Problem description: Restate word for word the lines of the data below, from the first through the one that has "H -1.366 1.37 1.785".

Collected data entries
Relaxed structures from a DFT study of gaseous WOCl4(PMe3); name: tetrachlorooxo(trimethylphosphine)tungsten

They can include metastable forms and fragments. An ion may have rearranged or come apart. Learned potentials proposed many of the starting structures.

The neutral form of WOCl4(PMe3) (3 C, 4 Cl, 9 H, 1 O, 1 P and 1 W atoms, singlet), relaxed in ωB97X-D3(BJ):
19
pbc="F F F"
W -1.361 1.193 -1.287
O -1.137 0.099 -2.551
Cl -2.937 -0.153 -0.268
Cl 0.598 2.306 -1.781
Cl -1.294 2.418 0.836
Cl -2.808 2.718 -2.148
C -0.497 -0.857 1.688
P 0.216 -0.216 0.158
C 1.728 0.618 0.686
C 0.756 -1.669 -0.774
H -1.289 -1.58 1.458
H -0.929 -0.021 2.255
H 0.292 -1.346 2.278
H 1.457 1.56 1.182
H 2.357 0.842 -0.185
H 2.278 -0.03 1.384
H -0.129 -2.251 -1.067
H 1.266 -1.337 -1.689
H 1.433 -2.295 -0.175

The cation of WOCl4(PMe3) (3 C, 4 Cl, 9 H, 1 O, 1 P and 1 W atoms, charge +1, doublet), relaxed in ωB97X-D3(BJ):
19
pbc="F F F"
W 1.098 -1.829 2.407
O 2.495 -1.08 1.915
Cl 1.636 -3.998 2.572
Cl 1.081 -1.613 4.637
Cl -0.449 -0.091 2.377
Cl 0.085 -2.386 0.387
C -1.531 1.911 -0.316
P -0.551 0.453 -0.669
C 1.198 0.837 -0.675
C -1.055 -0.287 -2.223
H -1.195 2.364 0.626
H -1.41 2.636 -1.139
H -2.592 1.634 -0.23
H 1.778 -0.077 -0.865
H 1.487 1.26 0.296
H 1.401 1.573 -1.471
H -0.936 0.453 -3.032
H -0.43 -1.166 -2.434
H -2.109 -0.594 -2.163

The anion of WOCl4(PMe3) (3 C, 4 Cl, 9 H, 1 O, 1 P and 1 W atoms, charge -1, doublet), relaxed in ωB97X-D3(BJ):
19
pbc="F F F"
W -0.975 1.332 -1.425
O -0.733 0.161 -2.622
Cl -3.06 0.393 -0.701
Cl 1.16 2.365 -1.78
Cl -0.968 2.542 0.793
Cl -2.083 3.122 -2.496
C -0.835 -0.792 1.588
P 0.153 -0.235 0.175
C 1.699 0.353 0.914
C 0.627 -1.78 -0.657
H -1.739 -1.289 1.212
H -1.144 0.095 2.157
H -0.251 -1.477 2.223
H 1.485 1.289 1.448
H 2.413 0.574 0.11
H 2.112 -0.401 1.602
H -0.28 -2.24 -1.075
H 1.293 -1.534 -1.496
H 1.124 -2.481 0.031

The neutral form of WOCl3(PMe3) (3 C, 3 Cl, 9 H, 1 O, 1 P and 1 W atoms, doublet), relaxed in ωB97X-D3(BJ):
18
pbc="F F F"
W 2.031 -0.055 -0.986
O 1.967 1.522 -1.544
Cl 2.721 -0.191 1.232
Cl 4.065 -0.963 -1.652
Cl 0.932 -1.551 -2.389
C -0.352 1.341 1.358
P -0.231 0.054 0.094
C -0.691 -1.494 0.904
C -1.558 0.427 -1.076
H 0.383 1.143 2.148
H -0.119 2.312 0.898
H -1.366 1.37 1.785
H -1.686 -1.41 1.365
H 0.056 -1.727 1.675
H -0.696 -2.3 0.156
H -1.339 1.387 -1.566
H -1.594 -0.356 -1.845
H -2.526 0.49 -0.557

The cation of WOCl3(PMe3) (3 C, 3 Cl, 9 H, 1 O, 1 P and 1 W atoms, charge +1, singlet), relaxed in ωB97X-D3(BJ):
18
pbc="F F F"
W 2.052 -0.111 -1.011
O 1.938 1.456 -1.549
Cl 2.652 -0.073 1.16
Cl 3.996 -0.999 -1.686
Cl 0.824 -1.422 -2.372
C -0.302 1.336 1.354
P -0.242 0.028 0.115
C -0.677 -1.523 0.917
C -1.538 0.433 -1.07
H 0.356 1.105 2.2
H 0.013 2.287 0.9
H -1.337 1.434 1.714
H -1.667 -1.425 1.387
H 0.066 -1.765 1.69
H -0.709 -2.332 0.174
H -1.266 1.35 -1.613
H -1.681 -0.383 -1.789
H -2.477 0.602 -0.523

The anion of WOCl3(PMe3) (3 C, 3 Cl, 9 H, 1 O, 1 P and 1 W atoms, charge -1, singlet), relaxed in ωB97X-D3(BJ):
18
pbc="F F F"
W 1.864 0.446 -1.083
O 1.457 2.041 -1.473
Cl 2.918 0.106 1.059
Cl 4.069 0.067 -2.028
Cl 1.108 -1.254 -2.618
C -0.529 1.11 1.525
P -0.197 0.055 0.076
C -0.294 -1.631 0.747
C -1.726 0.214 -0.902
H 0.319 1.006 2.216
H -0.571 2.156 1.188
H -1.472 0.844 2.031
H -1.244 -1.803 1.277
H 0.553 -1.777 1.433
H -0.195 -2.339 -0.089
H -1.789 1.245 -1.279
H -1.643 -0.462 -1.765
H -2.628 -0.023 -0.314

Relaxed crystal structures

LaMnGa (P-62m), relaxed in r2SCAN:
{"group": "P-62m", "cell": {"a": 7.36, "c": 4.517}, "sites": [["La", "3f", 0.4244, 0, 0], ["Mn", "3g", 0.7739, 0, 0.5], ["Ga", "1a", 0, 0, 0], ["Ga", "2d", "1/3", "2/3", 0.5]]}

LiY3Mn3Ge2 (P-62m), relaxed in r2SCAN:
{"group": "P-62m", "cell": {"a": 7.041, "c": 4.271}, "sites": [["Y", "3f", 0.4159, 0, 0], ["Mn", "3g", 0.7613, 0, 0.5], ["Li", "1a", 0, 0, 0], ["Ge", "2d", "1/3", "2/3", 0.5]]}

Y3Mn3Ga2Al (P-62m), relaxed in r2SCAN:
{"group": "P-62m", "cell": {"a": 7.036, "c": 4.372}, "sites": [["Y", "3f", 0.4386, 0, 0], ["Mn", "3g", 0.7687, 0, 0.5], ["Al", "1a", 0, 0, 0], ["Ga", "2d", "1/3", "2/3", 0.5]]}

Relaxed structures: Cu2ZnGeTe4

In Cu2ZnGeTe4, one Te atom in 16 was replaced by Si or Sn. All runs used one cell of 32 atoms, in which the atoms and the lattice relaxed.

Si substituting for Te in Cu2ZnGeTe4 (I-4), 1 in 16, relaxed in r2SCAN:
32
Lattice="5.9654 -5.9856 -0.0284 -5.9664 -5.9867 0.0312 0.0595 5.9889 -11.947" pbc="T T T"
Zn 3.004 -3.026 -11.955
Te -1.468 -4.567 -10.498
Te 1.546 -1.434 -10.455
Te -4.437 -1.449 -10.448
Te -1.412 1.421 -10.449
Ge 0.045 -3.019 -8.964
Cu -2.935 -0.008 -8.946
Cu 3.05 -0.006 -8.946
Ge 0.078 2.989 -8.903
Te 1.577 -4.527 -7.444
Te -1.498 -1.511 -7.431
Te 4.485 -1.483 -7.417
Te 1.691 1.497 -7.368
Cu 2.987 -2.979 -6.008
Zn 0.073 -0.016 -5.945
Zn -0.112 -5.812 -5.801
Cu -2.802 -3.028 -5.812
Te 1.498 -7.57 -4.527
Te 4.484 -4.433 -4.531
Si -1.456 -4.337 -4.483
Te 1.548 -1.558 -4.462
Ge -2.82 -5.811 -3.112
Cu -0.118 -3.029 -3.102
Cu 0.021 -8.976 -2.979
Ge 2.975 -5.996 -3.035
Te 1.35 -4.519 -1.56
Te -1.455 -7.467 -1.518
Te -4.523 -4.546 -1.489
Te -1.458 -1.523 -1.49
Zn 2.942 -2.98 -0.083
Cu -0.007 -6.017 -0.009
Cu -0.011 -0.017 -0.022

Si substituting for Te in Cu2ZnGeTe4 (I-4), 1 in 16, relaxed in PBEsol:
32
Lattice="5.9242 -5.9335 -0.0232 -5.9235 -5.9328 0.0299 0.0522 5.9398 -11.863" pbc="T T T"
Te -1.469 -4.543 -10.43
Te -4.407 -1.424 -10.38
Te 1.537 -1.403 -10.383
Te -1.424 1.396 -10.387
Ge 0.041 -2.995 -8.896
Cu -2.921 -0.009 -8.885
Cu 3.027 -0.005 -8.88
Ge 0.065 2.958 -8.835
Te 1.583 -4.496 -7.376
Te -1.508 -1.483 -7.371
Te 4.441 -1.447 -7.345
Te 1.69 1.477 -7.309
Cu 2.966 -2.946 -5.962
Zn 0.072 -0.015 -5.9
Cu -2.801 -2.986 -5.79
Zn -0.1 -5.749 -5.747
Te 1.47 -7.517 -4.5
Te 4.458 -4.376 -4.504
Si -1.439 -4.251 -4.462
Te 1.53 -1.558 -4.427
Ge -2.792 -5.745 -3.102
Cu -0.092 -3 -3.061
Cu 0.016 -8.898 -2.956
Ge 2.956 -5.946 -3.009
Te -1.437 -7.407 -1.506
Te -4.51 -4.504 -1.483
Te 1.328 -4.477 -1.531
Te -1.432 -1.528 -1.475
Zn 2.924 -2.96 -0.078
Zn 2.917 -8.938 -0.008
Cu -0.012 -5.97 -0.004
Cu -0.011 -0.025 -0.024

Sn substituting for Te in Cu2ZnGeTe4 (I-4), 1 in 16, relaxed in r2SCAN:
32
Lattice="5.9923 -6.011 -0.0326 -6.0079 -6.0267 0.0438 0.0833 6.0299 -12.0407" pbc="T T T"
Zn 2.999 -3.052 -12.048
Cu 6.037 -0.008 -12.042
Te -1.401 1.423 -10.587
Te -1.485 -4.604 -10.528
Te -4.465 -1.477 -10.507
Te 1.561 -1.453 -10.527
Cu -2.922 0.001 -9.074
Ge 0.053 -3.038 -9.036
Cu 3.07 -0.022 -9.005
Ge 0.07 2.978 -9.003
Te 1.657 -4.523 -7.551
Te -1.468 -1.458 -7.529
Te 4.535 -1.499 -7.493
Te 1.696 1.502 -7.447
Cu 3.03 -2.982 -6.053
Zn 0.035 -5.935 -5.988
Cu -2.977 -2.853 -6.044
Zn 0.09 0.004 -5.976
Te 4.506 -4.456 -4.569
Sn -1.408 -4.262 -4.575
Te 1.486 -7.615 -4.506
Te 1.57 -1.561 -4.505
Ge 2.997 -6.013 -3.051
Cu -0.013 -9.053 -2.973
Ge -2.897 -5.903 -3.03
Cu 0.052 -2.873 -2.935
Te -1.499 -7.564 -1.484
Te 1.36 -4.574 -1.535
Te -4.605 -4.602 -1.448
Te -1.501 -1.515 -1.448
Cu -0.021 -6.098 -0.013
Zn 2.943 -3.026 -0.038

Sn substituting for Te in Cu2ZnGeTe4 (I-4), 1 in 16, relaxed in PBEsol:
32
Lattice="5.953 -5.9665 -0.0319 -5.9688 -5.9824 0.0496 0.0887 5.9919 -11.9369" pbc="T T T"
Zn 2.971 -3.033 -11.941
Cu 5.996 -0.018 -11.94
Te -1.395 1.404 -10.505
Te -1.487 -4.589 -10.448
Te -4.425 -1.449 -10.412
Te 1.565 -1.424 -10.437
Ge 0.052 -3.018 -8.956
Cu -2.895 0.008 -8.997
Cu 3.057 -0.021 -8.928
Ge 0.074 2.96 -8.912
Te 1.672 -4.495 -7.474
Te -1.463 -1.423 -7.453
Te 4.5 -1.459 -7.409
Te 1.719 1.485 -7.372
Cu 3.017 -2.949 -6.007
Cu -2.96 -2.807 -5.995
Zn 0.061 -5.882 -5.92
Zn 0.101 0.017 -5.923
Te 1.463 -7.575 -4.456
Te 4.489 -4.398 -4.543
Sn -1.387 -4.194 -4.537
Te 1.562 -1.558 -4.473
Ge 2.982 -5.96 -3.026
Ge -2.873 -5.852 -3.009
Cu -0.017 -8.989 -2.937
Cu 0.075 -2.834 -2.893
Te -1.486 -7.521 -1.465
Te 1.323 -4.544 -1.514
Te -4.599 -4.576 -1.43
Te -1.491 -1.525 -1.429
Cu -0.027 -6.066 -0.007
Zn 2.91 -3.011 -0.041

Result of the task:
Relaxed structures from a DFT study of gaseous WOCl4(PMe3); name: tetrachlorooxo(trimethylphosphine)tungsten

They can include metastable forms and fragments. An ion may have rearranged or come apart. Learned potentials proposed many of the starting structures.

The neutral form of WOCl4(PMe3) (3 C, 4 Cl, 9 H, 1 O, 1 P and 1 W atoms, singlet), relaxed in ωB97X-D3(BJ):
19
pbc="F F F"
W -1.361 1.193 -1.287
O -1.137 0.099 -2.551
Cl -2.937 -0.153 -0.268
Cl 0.598 2.306 -1.781
Cl -1.294 2.418 0.836
Cl -2.808 2.718 -2.148
C -0.497 -0.857 1.688
P 0.216 -0.216 0.158
C 1.728 0.618 0.686
C 0.756 -1.669 -0.774
H -1.289 -1.58 1.458
H -0.929 -0.021 2.255
H 0.292 -1.346 2.278
H 1.457 1.56 1.182
H 2.357 0.842 -0.185
H 2.278 -0.03 1.384
H -0.129 -2.251 -1.067
H 1.266 -1.337 -1.689
H 1.433 -2.295 -0.175

The cation of WOCl4(PMe3) (3 C, 4 Cl, 9 H, 1 O, 1 P and 1 W atoms, charge +1, doublet), relaxed in ωB97X-D3(BJ):
19
pbc="F F F"
W 1.098 -1.829 2.407
O 2.495 -1.08 1.915
Cl 1.636 -3.998 2.572
Cl 1.081 -1.613 4.637
Cl -0.449 -0.091 2.377
Cl 0.085 -2.386 0.387
C -1.531 1.911 -0.316
P -0.551 0.453 -0.669
C 1.198 0.837 -0.675
C -1.055 -0.287 -2.223
H -1.195 2.364 0.626
H -1.41 2.636 -1.139
H -2.592 1.634 -0.23
H 1.778 -0.077 -0.865
H 1.487 1.26 0.296
H 1.401 1.573 -1.471
H -0.936 0.453 -3.032
H -0.43 -1.166 -2.434
H -2.109 -0.594 -2.163

The anion of WOCl4(PMe3) (3 C, 4 Cl, 9 H, 1 O, 1 P and 1 W atoms, charge -1, doublet), relaxed in ωB97X-D3(BJ):
19
pbc="F F F"
W -0.975 1.332 -1.425
O -0.733 0.161 -2.622
Cl -3.06 0.393 -0.701
Cl 1.16 2.365 -1.78
Cl -0.968 2.542 0.793
Cl -2.083 3.122 -2.496
C -0.835 -0.792 1.588
P 0.153 -0.235 0.175
C 1.699 0.353 0.914
C 0.627 -1.78 -0.657
H -1.739 -1.289 1.212
H -1.144 0.095 2.157
H -0.251 -1.477 2.223
H 1.485 1.289 1.448
H 2.413 0.574 0.11
H 2.112 -0.401 1.602
H -0.28 -2.24 -1.075
H 1.293 -1.534 -1.496
H 1.124 -2.481 0.031

The neutral form of WOCl3(PMe3) (3 C, 3 Cl, 9 H, 1 O, 1 P and 1 W atoms, doublet), relaxed in ωB97X-D3(BJ):
18
pbc="F F F"
W 2.031 -0.055 -0.986
O 1.967 1.522 -1.544
Cl 2.721 -0.191 1.232
Cl 4.065 -0.963 -1.652
Cl 0.932 -1.551 -2.389
C -0.352 1.341 1.358
P -0.231 0.054 0.094
C -0.691 -1.494 0.904
C -1.558 0.427 -1.076
H 0.383 1.143 2.148
H -0.119 2.312 0.898
H -1.366 1.37 1.785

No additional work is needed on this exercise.